Enhance Sex With Stuff You’ve Seen In Your BF’s Raiding Guild
Relationships are tricky. You have to communicate and floss. And what if you don’t have anything in common? Well, friends, have I got some life-changing advice for you! Does your man have a raiding guild? Is he obsessed with that raiding guild? Join that raiding guild! Get to know the in-and-outs of it, and take the knowledge you gain right back into the bedroom.
Here’s what I learned through my sexy MMO experience…
Make Yourself Indispensable
Is your guy always heading off to go do guy stuff without you? Does he think you can’t keep up with his “cool guy” hobbies? Choose a healing character in his guild and you’ll never feel left behind again. No matter how big your man’s broadsword or cannon is, he’s doomed if he doesn’t have a strong, nurturing healer by his side. Get good at saving his half-dead butt in the midst of battle and you’ll never again log on to find your man took off to go hunt goblins without you. This is also guaranteed to make your naked times better because your man will come to hold a deeper respect for you, increasing his likelihood of caring whether or not you have an orgasm (though it’s never guaranteed, of course).

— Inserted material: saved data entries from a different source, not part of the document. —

{"formula": "In4AsPSb2", "sg": "No. 82", "case": "+2% uniaxial deformation along [001], cell otherwise fixed", "xc": "DFT (LDA)", "energy relative to the unstrained cell [meV/atom]": 2.576, "uniaxial stress, positive in tension [GPa]": 1.475}
{"formula": "Mg5Zr3", "sg": "No. 139", "xc": "vdW-DF2", "formation energy [eV/atom]": 0.05}
{"formula": "ordered Zr0.25Ti0.75Se2", "sg": "No. 166", "xc": "rVV10", "density of states within about 0.4 eV of the Fermi level [states/eV per atom]": 0.311, "shear modulus (Hill average) [GPa]": 13.67, "Young's modulus (Hill average) [GPa]": 36.22, "elastic constant C11 [GPa]": 99.16, "elastic constant C12 [GPa]": 24.67, "elastic constant C13 [GPa]": 13.72}
{"formula": "CuInSSe", "sg": "No. 24", "case": "ε_[001] = -1.5%, uniaxial", "xc": "DFT-r2SCAN", "remark": "without LO-TO splitting", "highest zone-center phonon [cm-1]": 300}
{"formula": "NbTa2Mo3", "sg": "No. 35", "xc": "DFT-r2SCAN", "electron-phonon coupling constant λ": 0.533, "electrons' mean free path at 300 K [nm]": 7.952}
{"formula": "MgHf2C", "sg": "No. 194", "xc": "sX-LDA", "calculated band gap [eV]": 0.00}
{"formula": "Nb2MoIr", "sg": "No. 225", "xc": "DFT-r2SCAN", "electron-phonon coupling constant λ": 1.551, "electrons' mean free path at 300 K [nm]": 2.153}
{"formula": "Rb3Bi3Te2SSe3", "sg": "Cm", "case": "on the lattice of K3Bi3Te2SSe3", "xc": "DFT-HSE06", "calculated smallest direct gap [eV]": 1.709}
{"formula": "V2SiMoC4", "sg": "P3m1", "case": "-1.5% biaxial strain in the (0001) plane", "xc": "DFT-HSE06", "density of states within about 0.2 eV of the Fermi level [states/eV per atom]": 0.280, "energy relative to the unstrained cell [meV/atom]": 5.235, "mean in-plane stress, positive in tension [GPa]": -4.925}
{"formula": "Ir2PdLi3", "sg": "Cmmm", "xc": "SevenNet-0 (machine-learned potential)", "volume [Å³/atom]": 13.1}
{"formula": "Ta5Rh", "sg": "P4/mmm", "case": "+1% biaxial strain in the (001) plane", "xc": "HSE12", "volume [Å³/atom]": 17.4}
{"formula": "Ba3CaRu2O9", "sg": "P-3m1", "xc": "AM05", "remark": "doubtful: it includes the strain energy of another functional's geometry", "formation energy [eV/atom]": -2.29}
{"formula": "Ca2Rh3As", "sg": "No. 166", "xc": "PET-OMAD-S (machine-learned potential)", "volume [Å³/atom]": 17.1}
{"formula": "Zr2VN3", "sg": "No. 71", "xc": "DFT-HSE06", "calculated band gap [eV]": 0.00}
{"formula": "La6AlInC2", "sg": "No. 225", "xc": "DFT (LDA)", "density of states within about 0.4 eV of the Fermi level [states/eV per atom]": 0.733}
{"formula": "MoB3 (molybdenum triboride)", "sg": "No. 166", "case": "(0001)-plane biaxial strain: +2.4%, cell clamped out of plane", "xc": "DFT-PBEsol", "remark": "without LO-TO splitting", "highest zone-center phonon [cm-1]": 868}
{"formula": "LuScZnIn", "sg": "I4/mmm", "case": "-3% biaxial strain in the (110) plane", "xc": "DFT-r2SCAN", "density of states within about 0.2 eV of the Fermi level [states/eV per atom]": 0.630, "energy relative to the unstrained cell [meV/atom]": 10.31, "mean in-plane stress, positive in tension [GPa]": -2.433}
{"formula": "RuCu2", "sg": "P-3m1", "xc": "HISS", "lowest optical phonon at the zone centre (negative if imaginary) [cm⁻¹]": 101.7}
{"formula": "Zn2In2O5", "sg": "No. 160", "xc": "DFT-PBEsol", "lowest optical phonon at the zone centre (negative if imaginary) [cm⁻¹]": 59.30}
{"formula": "LaTaNbIr2", "sg": "No. 119", "xc": "DFT-HSE06", "lowest optical phonon at the zone centre (negative if imaginary) [cm⁻¹]": 100.1}
{"formula": "NiSnTe2", "sg": "No. 166", "xc": "DFT-PBEsol", "lowest optical phonon at the zone centre (negative if imaginary) [cm⁻¹]": 74.24, "resistivity from phonons at 300 K (in the basal plane) [μΩ cm]": 17.23, "resistivity from phonons at 300 K (along c) [μΩ cm]": 14.22, "electron-phonon coupling constant λ": 0.654, "electrons' mean free path at 300 K [nm]": 5.737}
{"formula": "Y2CuO2", "sg": "No. 139", "xc": "r2SCAN+D3(BJ)", "volume [Å³/atom]": 17.4}
{"formula": "Rb2PdTe2", "sg": "No. 71", "xc": "vdW-DF-C09", "volume [Å³/atom]": 34.0}
{"formula": "CaSiGeO5", "sg": "No. 15", "xc": "HISS", "calculated band gap [eV]": 6.87}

You’ve surely heard of roleplaying and furries by now. It’s not weird—just consenting adults keeping it spicy. Now, let me introduce you to this hot new Tauren craze everybody in my Reddit thread is talking about. Taurening is like a cross between a furry and cosplay but with a nerdiness level of +5. Trust me, if your man is into WoW, he’ll be all over this sexy war cow.
Spiritual and ferocious, the Tauren is the perfect creature to bring more vigor into the bedroom. These are hardy beasts of burden, so you can go ahead and add 8 percent to your stamina for the next hour, too. And don’t even get me started on how awesome udder play is (if your partner is a fan of the outdated three-breasted alien sci-fi trope, he’s going to love naughty Tauren time).
Recharge—With Spell Work!
WoW fans are known for spending many long, consecutive hours at the keyboard plundering dungeons and destroying the auction house economy on several servers. Odds are your guy likes to get frisky at random hours of the night because of his obsessive gaming tendencies. That’s fine, and there’s no need to start out hot and heavy from the get-go. Cast Cannibalize for an instant energy boost for any human body parts “eaten” over the course of your lovemaking. Of course, Cannibalize only works on any given target once, so you’ll have to choose your moment wisely. But if you play your cards right, you’ll have your man spent so hard he’ll feel like you cast a serious Entangling Roots spell on him.